* WHAT TO DO *
Set down the material exactly, keeping every line whole.

[PROVIDED MATERIAL]

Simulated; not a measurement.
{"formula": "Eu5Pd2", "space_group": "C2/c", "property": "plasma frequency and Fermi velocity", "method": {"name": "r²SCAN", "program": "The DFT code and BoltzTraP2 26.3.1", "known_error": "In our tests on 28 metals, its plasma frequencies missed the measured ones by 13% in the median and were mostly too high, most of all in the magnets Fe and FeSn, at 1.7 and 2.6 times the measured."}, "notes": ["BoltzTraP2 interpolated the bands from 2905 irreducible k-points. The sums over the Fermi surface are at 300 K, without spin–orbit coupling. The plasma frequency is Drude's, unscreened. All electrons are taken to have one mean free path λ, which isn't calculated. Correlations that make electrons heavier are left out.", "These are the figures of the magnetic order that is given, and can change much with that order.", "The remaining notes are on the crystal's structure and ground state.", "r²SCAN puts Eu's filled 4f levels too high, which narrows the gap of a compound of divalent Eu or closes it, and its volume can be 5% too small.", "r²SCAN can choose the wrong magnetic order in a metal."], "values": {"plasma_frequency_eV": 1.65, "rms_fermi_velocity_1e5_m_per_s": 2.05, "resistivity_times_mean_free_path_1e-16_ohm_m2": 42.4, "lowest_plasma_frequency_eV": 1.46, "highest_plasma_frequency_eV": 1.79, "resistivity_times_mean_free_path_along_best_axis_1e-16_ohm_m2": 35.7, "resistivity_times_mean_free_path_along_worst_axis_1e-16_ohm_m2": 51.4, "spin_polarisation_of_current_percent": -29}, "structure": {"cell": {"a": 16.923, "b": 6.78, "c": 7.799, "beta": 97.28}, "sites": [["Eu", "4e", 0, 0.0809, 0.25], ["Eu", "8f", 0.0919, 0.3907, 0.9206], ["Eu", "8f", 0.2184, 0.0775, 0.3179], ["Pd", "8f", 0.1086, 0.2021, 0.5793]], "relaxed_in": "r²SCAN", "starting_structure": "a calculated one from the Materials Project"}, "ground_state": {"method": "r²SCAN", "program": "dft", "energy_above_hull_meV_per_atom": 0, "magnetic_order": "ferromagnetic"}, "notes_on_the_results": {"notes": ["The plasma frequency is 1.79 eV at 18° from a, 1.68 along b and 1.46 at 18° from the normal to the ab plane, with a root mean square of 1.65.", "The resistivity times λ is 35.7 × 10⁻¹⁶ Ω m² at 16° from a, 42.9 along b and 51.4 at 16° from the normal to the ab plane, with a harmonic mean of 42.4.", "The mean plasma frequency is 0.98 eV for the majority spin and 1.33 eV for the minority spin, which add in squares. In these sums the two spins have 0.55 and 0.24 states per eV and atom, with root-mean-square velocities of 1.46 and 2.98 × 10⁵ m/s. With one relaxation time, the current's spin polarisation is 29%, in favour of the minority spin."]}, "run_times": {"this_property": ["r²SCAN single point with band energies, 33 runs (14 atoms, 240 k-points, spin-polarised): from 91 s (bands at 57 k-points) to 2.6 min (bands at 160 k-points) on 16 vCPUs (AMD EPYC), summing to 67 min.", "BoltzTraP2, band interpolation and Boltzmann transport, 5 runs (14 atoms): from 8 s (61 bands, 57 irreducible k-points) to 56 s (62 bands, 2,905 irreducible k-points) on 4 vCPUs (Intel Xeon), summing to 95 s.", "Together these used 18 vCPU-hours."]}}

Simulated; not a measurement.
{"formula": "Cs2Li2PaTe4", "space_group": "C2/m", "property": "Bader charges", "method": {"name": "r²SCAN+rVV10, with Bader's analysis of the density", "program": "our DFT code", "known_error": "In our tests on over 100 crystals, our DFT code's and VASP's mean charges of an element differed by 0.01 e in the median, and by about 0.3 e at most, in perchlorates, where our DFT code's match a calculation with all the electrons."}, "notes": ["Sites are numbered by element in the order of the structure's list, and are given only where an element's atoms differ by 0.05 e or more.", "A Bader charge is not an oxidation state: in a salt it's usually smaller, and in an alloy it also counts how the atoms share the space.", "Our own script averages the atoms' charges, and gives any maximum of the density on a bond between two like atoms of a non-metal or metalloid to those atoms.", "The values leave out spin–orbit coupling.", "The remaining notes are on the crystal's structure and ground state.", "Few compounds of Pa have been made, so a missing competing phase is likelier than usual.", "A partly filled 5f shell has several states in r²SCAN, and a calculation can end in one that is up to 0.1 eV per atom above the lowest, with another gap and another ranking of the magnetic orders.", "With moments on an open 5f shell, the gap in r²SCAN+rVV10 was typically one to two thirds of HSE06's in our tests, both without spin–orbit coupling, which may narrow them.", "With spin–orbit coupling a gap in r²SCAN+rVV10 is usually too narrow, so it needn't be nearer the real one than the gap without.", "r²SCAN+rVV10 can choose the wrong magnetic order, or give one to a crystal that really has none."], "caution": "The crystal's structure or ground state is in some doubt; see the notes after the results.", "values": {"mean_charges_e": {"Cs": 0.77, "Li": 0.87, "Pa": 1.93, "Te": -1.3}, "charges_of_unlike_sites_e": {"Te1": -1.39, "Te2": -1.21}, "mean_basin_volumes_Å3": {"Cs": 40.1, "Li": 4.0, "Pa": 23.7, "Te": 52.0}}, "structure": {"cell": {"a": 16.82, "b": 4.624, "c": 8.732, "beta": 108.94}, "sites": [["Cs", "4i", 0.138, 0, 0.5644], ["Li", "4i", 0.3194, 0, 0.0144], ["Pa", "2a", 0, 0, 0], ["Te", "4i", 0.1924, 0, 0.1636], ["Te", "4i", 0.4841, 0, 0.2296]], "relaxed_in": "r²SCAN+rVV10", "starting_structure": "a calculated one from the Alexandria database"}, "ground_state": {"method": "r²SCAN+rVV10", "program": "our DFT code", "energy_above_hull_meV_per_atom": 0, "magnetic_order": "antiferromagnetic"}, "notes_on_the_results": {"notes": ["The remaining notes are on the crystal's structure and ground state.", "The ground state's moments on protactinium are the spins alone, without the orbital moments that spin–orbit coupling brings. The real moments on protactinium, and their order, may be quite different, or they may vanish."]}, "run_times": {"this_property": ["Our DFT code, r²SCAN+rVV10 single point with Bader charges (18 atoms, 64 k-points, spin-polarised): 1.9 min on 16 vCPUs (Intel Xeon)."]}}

[/PROVIDED MATERIAL]

* RESPONSE *
Simulated; not a measurement.
{"formula": "Eu5Pd2", "space_group": "C2/c", "property": "plasma frequency and Fermi velocity", "method": {"name": "r²SCAN", "program": "The DFT code and BoltzTraP2 26.3.1", "known_error": "In our tests on 28 metals, its plasma frequencies missed the measured ones by 13% in the median and were mostly too high, most of all in the magnets Fe and FeSn, at 1.7 and 2.6 times the measured."}, "notes": ["BoltzTraP2 interpolated the bands from 2905 irreducible k-points. The sums over the Fermi surface are at 300 K, without spin–orbit coupling. The plasma frequency is Drude's, unscreened. All electrons are taken to have one mean free path λ, which isn't calculated. Correlations that make electrons heavier are left out.", "These are the figures of the magnetic order that is given, and can change much with that order.", "The remaining notes are on the crystal's structure and ground state.", "r²SCAN puts Eu's filled 4f levels too high, which narrows the gap of a compound of divalent Eu or closes it, and its volume can be 5% too small.", "r²SCAN can choose the wrong magnetic order in a metal."], "values": {"plasma_frequency_eV": 1.65, "rms_fermi_velocity_1e5_m_per_s": 2.05, "resistivity_times_mean_free_path_1e-16_ohm_m2": 42.4, "lowest_plasma_frequency_eV": 1.46, "highest_plasma_frequency_eV": 1.79, "resistivity_times_mean_free_path_along_best_axis_1e-16_ohm_m2": 35.7, "resistivity_times_mean_free_path_along_worst_axis_1e-16_ohm_m2": 51.4, "spin_polarisation_of_current_percent": -29}, "structure": {"cell": {"a": 16.923, "b": 6.78, "c": 7.799, "beta": 97.28}, "sites": [["Eu", "4e", 0, 0.0809, 0.25], ["Eu", "8f", 0.0919, 0.3907, 0.9206], ["Eu", "8f", 0.2184, 0.0775, 0.3179], ["Pd", "8f", 0.1086, 0.2021, 0.5793]], "relaxed_in": "r²SCAN", "starting_structure": "a calculated one from the Materials Project"}, "ground_state": {"method": "r²SCAN", "program": "dft", "energy_above_hull_meV_per_atom": 0, "magnetic_order": "ferromagnetic"}, "notes_on_the_results": {"notes": ["The plasma frequency is 1.79 eV at 18° from a, 1.68 along b and 1.46 at 18° from the normal to the ab plane, with a root mean square of 1.65.", "The resistivity times λ is 35.7 × 10⁻¹⁶ Ω m² at 16° from a, 42.9 along b and 51.4 at 16° from the normal to the ab plane, with a harmonic mean of 42.4.", "The mean plasma frequency is 0.98 eV for the majority spin and 1.33 eV for the minority spin, which add in squares. In these sums the two spins have 0.55 and 0.24 states per eV and atom, with root-mean-square velocities of 1.46 and 2.98 × 10⁵ m/s. With one relaxation time, the current's spin polarisation is 29%, in favour of the minority spin."]}, "run_times": {"this_property": ["r²SCAN single point with band energies, 33 runs (14 atoms, 240 k-points, spin-polarised): from 91 s (bands at 57 k-points) to 2.6 min (bands at 160 k-points) on 16 vCPUs (AMD EPYC), summing to 67 min.", "BoltzTraP2, band interpolation and Boltzmann transport, 5 runs (14 atoms): from 8 s (61 bands, 57 irreducible k-points) to 56 s (62 bands, 2,905 irreducible k-points) on 4 vCPUs (Intel Xeon), summing to 95 s.", "Together these used 18 vCPU-hours."]}}

Simulated; not a measurement.
{"formula": "Cs2Li2PaTe4", "space_group": "C2/m", "property": "Bader charges", "method": {"name": "r²SCAN+rVV10, with Bader's analysis of the density", "program": "our DFT code", "known_error": "In our tests on over 100 crystals, our DFT code's and VASP's mean charges of an element differed by 0.01 e in the median, and by about 0.3 e at most, in perchlorates, where our DFT code's match a calculation with all the electrons."}, "notes": ["Sites are numbered by element in the order of the structure's list, and are given only where an element's atoms differ by 0.05 e or more.", "A Bader charge is not an oxidation state: in a salt it's usually smaller, and in an alloy it also counts how the atoms share the space.", "Our own script averages the atoms' charges, and gives any maximum of the density on a bond between two like atoms of a non-metal or metalloid to those atoms.", "The values leave out spin–orbit coupling.", "The remaining notes are on the crystal's structure and ground state.", "Few compounds of Pa have been made, so a missing competing phase is likelier than usual.", "A partly filled 5f shell has several states in r²SCAN, and a calculation can end in one that is up to 0.1 eV per atom above the lowest, with another gap and another ranking of the magnetic orders.", "With moments on an open 5f shell, the gap in r²SCAN+rVV10 was typically one to two thirds of HSE06's in our tests, both without spin–orbit coupling, which may narrow them.", "With spin–orbit coupling a gap in r²SCAN+rVV10 is usually too narrow, so it needn't be nearer the real one than the gap without.", "r²SCAN+rVV10 can choose the wrong magnetic order, or give one to a crystal that really has none."], "caution": "The crystal's structure or ground state is in some doubt; see the notes after the results.", "values": {"mean_charges_e": {"Cs": 0.77, "Li": 0.87, "Pa": 1.93, "Te": -1.3}, "charges_of_unlike_sites_e": {"Te1": -1.39, "Te2": -1.21}, "mean_basin_volumes_Å3": {"Cs": 40.1, "Li": 4.0, "Pa": 23.7, "Te": 52.0}}, "structure": {"cell": {"a": 16.82, "b": 4.624, "c": 8.732, "beta": 108.94}, "sites": [["Cs", "4i", 0.138, 0, 0.5644], ["Li", "4i", 0.3194, 0, 0.0144], ["Pa", "2a", 0, 0, 0], ["Te", "4i", 0.1924, 0, 0.1636], ["Te", "4i", 0.4841, 0, 0.2296]], "relaxed_in": "r²SCAN+rVV10", "starting_structure": "a calculated one from the Alexandria database"}, "ground_state": {"method": "r²SCAN+rVV10", "program": "our DFT code", "energy_above_hull_meV_per_atom": 0, "magnetic_order": "antiferromagnetic"}, "notes_on_the_results": {"notes": ["The remaining notes are on the crystal's structure and ground state.", "The ground state's moments on protactinium are the spins alone, without the orbital moments that spin–orbit coupling brings. The real moments on protactinium, and their order, may be quite different, or they may vanish."]}, "run_times": {"this_property": ["Our DFT code, r²SCAN+rVV10 single point with Bader charges (18 atoms, 64 k-points, spin-polarised): 1.9 min on 16 vCPUs (Intel Xeon)."]}}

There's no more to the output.